Please count the lines in the data below that mention the word "PBEsol", then give only the total.
(Data provided begins)
Relaxed structures: Cu3VSe4

In Cu3VSe4, every V atom was replaced by Nb or Ta. Each began in the structure of Cu3VSe4, and the atoms and the lattice relaxed within its symmetry.

Cu3VSe4 (P-43m), relaxed in PBEsol (VASP):
{"group": "P-43m", "cell": {"a": 5.516}, "sites": [["Cu", "3d", 0, 0, 0.5], ["Se", "4e", 0.2459, 0.2459, 0.2459], ["V", "1a", 0, 0, 0]]}

Cu3NbSe4 (P-43m), relaxed in PBEsol (VASP):
{"group": "P-43m", "cell": {"a": 5.595}, "sites": [["Cu", "3d", 0, 0, 0.5], ["Nb", "1a", 0, 0, 0], ["Se", "4e", 0.2522, 0.2522, 0.2522]]}

Cu3TaSe4 (P-43m), relaxed in PBEsol (VASP):
{"group": "P-43m", "cell": {"a": 5.602}, "sites": [["Cu", "3d", 0, 0, 0.5], ["Se", "4e", 0.2519, 0.2519, 0.2519], ["Ta", "1a", 0, 0, 0]]}

Cu3TaSe4 (P-43m), held on the lattice of Cu3VSe4, relaxed in PBEsol (VASP):
{"group": "P-43m", "cell": {"a": 5.516}, "sites": [["Cu", "3d", 0, 0, 0.5], ["Se", "4e", 0.2562, 0.2562, 0.2562], ["Ta", "1a", 0, 0, 0]]}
(Data provided ends)
## Task answer
4